Assignment:
Using the ECDSA passage below, answer these questions.
1. What happens to the nonces in the famous playstation three attack?
2. What does the server do if `r` is zero?
3. Which modulus applies to all arithmetic in the rest of the discussion?
[[ Provided text, beginning ]]
This challenge, like most CTF challenges associated to ECDSA, is about the closeness of nonce values. The canoncial challenge is the famous playstation three attack where the nonces are reused. For ECDSA there is the message `m` we want to sign. To sign `m` the server creates a private key `d`, and a public key `Q`. The public key is produced from the private key via the a scalar multiplication of a generator: `Q = d*G`. It is vital for the generator `G` to be of prime order, we will denote the order of `G` as `n`. Aside: this problem is usually solved by working with an elliptic curve E of prime order, as a result all points on the curve will also have prime order.

To sign the message `m`, the server calculates the hash: `h = Hash(m)`. A cryptographically secure integer `k` is picked. This value is known as the nonce (aside: the name nonce is used because it denotes n_once, or a number to be used only once!). A random point on the curve is produced from `R = k*G` and an integer `r = R.x mod n` is caluclated. If `r` is zero, a new `k` is generated. Finally the server signs `h` by calculating `s = k^-1(h + r*d) mod n`. The signed message `m` is the tuple `(r,s)`.

For the remaining dicussion, all arithmetic is mod `n`.
[[ Provided text, end ]]
[[ Supplied data, beginning ]]
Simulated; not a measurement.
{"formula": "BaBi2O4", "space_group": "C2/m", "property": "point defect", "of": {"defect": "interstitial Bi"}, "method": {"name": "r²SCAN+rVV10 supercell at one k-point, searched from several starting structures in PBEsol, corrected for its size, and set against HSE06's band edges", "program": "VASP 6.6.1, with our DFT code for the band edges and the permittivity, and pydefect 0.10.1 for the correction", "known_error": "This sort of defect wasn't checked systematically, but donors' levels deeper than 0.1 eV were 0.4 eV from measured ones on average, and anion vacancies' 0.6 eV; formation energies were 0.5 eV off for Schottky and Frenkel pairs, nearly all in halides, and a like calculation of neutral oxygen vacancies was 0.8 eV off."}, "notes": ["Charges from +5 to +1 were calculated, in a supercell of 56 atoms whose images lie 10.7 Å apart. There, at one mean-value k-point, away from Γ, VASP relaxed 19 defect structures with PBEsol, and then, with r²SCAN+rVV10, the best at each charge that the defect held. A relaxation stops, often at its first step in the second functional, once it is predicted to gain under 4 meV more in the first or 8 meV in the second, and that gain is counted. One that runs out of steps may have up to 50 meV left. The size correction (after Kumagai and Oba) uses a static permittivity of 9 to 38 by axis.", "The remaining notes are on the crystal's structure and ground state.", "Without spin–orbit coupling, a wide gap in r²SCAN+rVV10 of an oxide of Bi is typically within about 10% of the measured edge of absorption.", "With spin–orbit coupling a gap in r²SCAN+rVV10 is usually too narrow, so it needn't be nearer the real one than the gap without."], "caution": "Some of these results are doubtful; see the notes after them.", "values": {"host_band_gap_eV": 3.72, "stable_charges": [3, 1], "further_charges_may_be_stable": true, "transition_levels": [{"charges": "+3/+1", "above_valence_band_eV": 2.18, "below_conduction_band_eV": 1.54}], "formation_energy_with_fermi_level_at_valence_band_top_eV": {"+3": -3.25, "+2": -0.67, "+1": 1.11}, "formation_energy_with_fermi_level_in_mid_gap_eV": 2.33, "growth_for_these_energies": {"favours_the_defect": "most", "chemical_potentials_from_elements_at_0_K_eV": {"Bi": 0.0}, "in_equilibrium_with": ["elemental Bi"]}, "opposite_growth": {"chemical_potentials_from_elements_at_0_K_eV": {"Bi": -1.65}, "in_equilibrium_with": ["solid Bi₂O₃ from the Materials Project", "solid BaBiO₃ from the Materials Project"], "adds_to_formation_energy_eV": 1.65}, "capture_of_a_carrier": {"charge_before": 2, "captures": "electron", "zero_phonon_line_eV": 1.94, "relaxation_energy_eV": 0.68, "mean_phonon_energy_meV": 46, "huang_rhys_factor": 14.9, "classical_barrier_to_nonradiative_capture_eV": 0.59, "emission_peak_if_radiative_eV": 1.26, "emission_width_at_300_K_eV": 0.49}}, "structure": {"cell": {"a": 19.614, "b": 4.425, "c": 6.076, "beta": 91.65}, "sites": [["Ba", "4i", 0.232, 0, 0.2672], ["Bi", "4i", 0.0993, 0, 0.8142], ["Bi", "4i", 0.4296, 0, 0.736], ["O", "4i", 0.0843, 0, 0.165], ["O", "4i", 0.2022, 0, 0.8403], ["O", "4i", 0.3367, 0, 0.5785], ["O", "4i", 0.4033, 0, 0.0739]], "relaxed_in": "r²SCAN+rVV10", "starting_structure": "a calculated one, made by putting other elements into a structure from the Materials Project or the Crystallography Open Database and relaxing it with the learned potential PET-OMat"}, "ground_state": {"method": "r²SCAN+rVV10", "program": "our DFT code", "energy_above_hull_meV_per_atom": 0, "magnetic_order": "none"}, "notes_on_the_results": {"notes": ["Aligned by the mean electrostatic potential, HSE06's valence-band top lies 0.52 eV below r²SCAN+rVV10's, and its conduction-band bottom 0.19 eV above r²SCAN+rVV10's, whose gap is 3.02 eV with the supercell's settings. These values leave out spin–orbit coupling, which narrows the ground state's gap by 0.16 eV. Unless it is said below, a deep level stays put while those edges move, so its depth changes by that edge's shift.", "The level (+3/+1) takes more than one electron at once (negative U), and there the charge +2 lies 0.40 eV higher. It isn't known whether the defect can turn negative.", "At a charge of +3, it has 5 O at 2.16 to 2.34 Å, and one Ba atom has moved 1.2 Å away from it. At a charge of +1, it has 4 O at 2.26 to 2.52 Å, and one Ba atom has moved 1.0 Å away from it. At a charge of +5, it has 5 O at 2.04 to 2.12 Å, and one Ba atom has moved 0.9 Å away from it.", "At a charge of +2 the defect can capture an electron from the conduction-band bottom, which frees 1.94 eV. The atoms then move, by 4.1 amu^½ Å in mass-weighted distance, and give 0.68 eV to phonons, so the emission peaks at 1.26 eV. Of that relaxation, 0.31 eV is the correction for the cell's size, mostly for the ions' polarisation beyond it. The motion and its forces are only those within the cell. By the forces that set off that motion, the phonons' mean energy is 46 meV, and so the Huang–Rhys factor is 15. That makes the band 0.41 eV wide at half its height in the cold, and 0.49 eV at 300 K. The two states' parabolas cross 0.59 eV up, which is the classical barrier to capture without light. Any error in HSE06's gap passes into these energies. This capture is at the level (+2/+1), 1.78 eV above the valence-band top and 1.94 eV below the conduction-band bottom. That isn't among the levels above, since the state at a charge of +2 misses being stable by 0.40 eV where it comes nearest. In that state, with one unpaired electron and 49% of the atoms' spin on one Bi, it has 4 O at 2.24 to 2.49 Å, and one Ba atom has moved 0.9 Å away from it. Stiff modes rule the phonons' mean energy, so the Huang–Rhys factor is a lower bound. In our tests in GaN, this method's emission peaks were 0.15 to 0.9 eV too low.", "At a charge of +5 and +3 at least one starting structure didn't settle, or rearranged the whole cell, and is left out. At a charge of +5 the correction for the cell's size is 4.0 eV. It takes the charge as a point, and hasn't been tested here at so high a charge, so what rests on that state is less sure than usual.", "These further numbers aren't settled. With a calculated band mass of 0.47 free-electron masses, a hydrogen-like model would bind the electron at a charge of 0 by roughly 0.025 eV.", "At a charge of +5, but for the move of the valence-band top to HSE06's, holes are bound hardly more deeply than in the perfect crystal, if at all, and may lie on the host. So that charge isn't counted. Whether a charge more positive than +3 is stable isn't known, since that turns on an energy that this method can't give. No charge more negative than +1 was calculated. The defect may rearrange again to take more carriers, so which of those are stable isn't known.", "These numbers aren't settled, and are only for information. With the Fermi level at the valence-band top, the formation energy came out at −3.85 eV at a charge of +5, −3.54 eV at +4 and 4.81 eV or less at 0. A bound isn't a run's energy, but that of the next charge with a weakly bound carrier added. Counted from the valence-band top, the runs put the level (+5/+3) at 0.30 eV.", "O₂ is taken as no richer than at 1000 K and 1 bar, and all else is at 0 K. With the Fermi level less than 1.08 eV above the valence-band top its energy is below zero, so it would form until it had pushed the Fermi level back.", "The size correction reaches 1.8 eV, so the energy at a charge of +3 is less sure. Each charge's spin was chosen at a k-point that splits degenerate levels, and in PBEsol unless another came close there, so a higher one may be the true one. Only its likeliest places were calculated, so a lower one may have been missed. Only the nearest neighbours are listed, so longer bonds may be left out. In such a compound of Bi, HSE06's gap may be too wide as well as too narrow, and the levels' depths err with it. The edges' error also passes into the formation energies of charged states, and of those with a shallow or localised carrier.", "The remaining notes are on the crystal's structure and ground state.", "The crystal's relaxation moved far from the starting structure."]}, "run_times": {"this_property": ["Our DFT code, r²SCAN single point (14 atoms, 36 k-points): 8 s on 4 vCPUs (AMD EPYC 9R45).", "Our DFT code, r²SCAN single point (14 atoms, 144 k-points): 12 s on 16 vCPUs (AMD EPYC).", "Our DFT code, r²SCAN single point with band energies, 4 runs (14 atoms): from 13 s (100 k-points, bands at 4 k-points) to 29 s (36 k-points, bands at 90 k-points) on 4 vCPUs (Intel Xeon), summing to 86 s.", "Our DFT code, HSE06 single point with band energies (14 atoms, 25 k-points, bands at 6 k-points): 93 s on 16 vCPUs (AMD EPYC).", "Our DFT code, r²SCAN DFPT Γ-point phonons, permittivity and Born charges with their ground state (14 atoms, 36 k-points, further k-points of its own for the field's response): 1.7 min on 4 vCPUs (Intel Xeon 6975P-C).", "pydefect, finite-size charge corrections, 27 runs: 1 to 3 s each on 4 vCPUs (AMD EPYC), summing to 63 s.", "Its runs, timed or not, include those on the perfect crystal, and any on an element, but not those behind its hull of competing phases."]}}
[[ Supplied data, end ]]
Result for this task:
1. They are reused.
2. It generates a new `k`.
3. `n`